A ghostly feminist fable, Amina Cain's Indelicacy is the story of a woman navigating between gender and class roles to empower herself and fulfill her dreams.
In 'a strangely ageless world somewhere between Emily Dickinson and David Lynch' (Blake Butler), a cleaning woman at a museum of art nurtures aspirations to do more than simply dust the paintings around her. She dreams of having the liberty to explore them in writing, and so must find a way to win herself the time and security to use her mind. She escapes her lot by marrying a rich man, but having gained a husband, a house, high society and a maid, she finds that her new life of privilege is no less constrained. Not only has she taken up different forms of time-consuming labor-social and erotic-but she is now, however passively, forcing other women to clean up after her. Perhaps another and more drastic solution is necessary?

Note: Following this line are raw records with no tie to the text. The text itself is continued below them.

Relaxed point defects in La2Hf2O7 (Fd-3m)

Each is one defect in a periodic cell, named by the atoms that it adds and removes. Nearby atoms may have rearranged, and its site needn't be the most stable one. Unless it was free, the lattice is the bulk crystal's, which may come from another functional.

One interstitial Co atom (CoHf16La16O56, charge +1, atomic moments summing to 2 μB), loosely relaxed in r2SCAN:
89
Lattice="0 10.7741 0 -10.7741 0 0 0 0 10.7741" pbc="T T T"
La -10.763 0.012 0.007
La -2.688 8.087 0
O -1.341 4.047 0.852
O -6.726 9.433 0.852
O -6.248 1.334 1.329
O -9.418 1.355 1.35
O -4.015 3.563 1.327
O -9.44 4.526 1.328
O -4.031 6.744 1.349
O -7.21 6.758 1.326
O -1.837 1.359 1.354
O -0.847 6.734 1.355
O -9.415 8.937 1.354
O -4.04 9.927 1.355
O -1.341 9.433 1.824
O -6.728 4.045 1.895
Hf -5.29 2.61 2.605
Hf -8.164 5.484 2.605
La -0.009 2.688 2.688
La -2.675 5.403 2.687
La -5.371 8.101 2.688
Hf -0.008 8.102 2.691
La -8.086 10.763 2.688
Hf -2.672 10.767 2.692
O -4.015 1.332 3.557
O -9.441 6.759 3.556
O -1.341 0.85 4.045
O -6.728 1.9 4.042
O -8.874 4.046 4.042
Co -6.728 4.045 4.04
O -4.583 4.046 4.043
O -1.337 4.052 4.044
O -6.727 6.19 4.042
O -1.34 7.247 4.043
O -9.925 9.433 4.044
O -6.723 9.437 4.043
O -3.527 9.434 4.043
O -9.441 1.332 4.525
O -4.013 6.761 4.526
La -2.668 2.694 5.395
La -0.008 5.406 5.404
La -8.08 8.106 5.393
Hf -2.672 8.102 5.394
La -5.37 10.764 5.403
Hf -0.008 10.766 5.393
Hf -8.165 2.609 5.478
Hf -5.29 5.484 5.478
O -6.727 4.046 6.19
O -1.34 9.434 6.268
O -4.031 1.355 6.732
O -0.848 1.359 6.731
O -9.417 6.744 6.732
O -1.836 6.733 6.729
O -4.04 8.938 6.73
O -9.415 9.925 6.731
O -7.211 1.332 6.756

Reminiscent of a lost Victorian classic in miniature, yet taking equal inspiration from such modern authors as Jean Rhys, Octavia Butler, Clarice Lispector and Jean Genet, Amina Cain's Indelicacy is at once a ghost story without a ghost, a fable without a moral and a down-to-earth investigation of the barriers faced by women in both life and literature. It is a novel about seeing, class, desire, anxiety, pleasure, friendship and the battle to find one's true calling.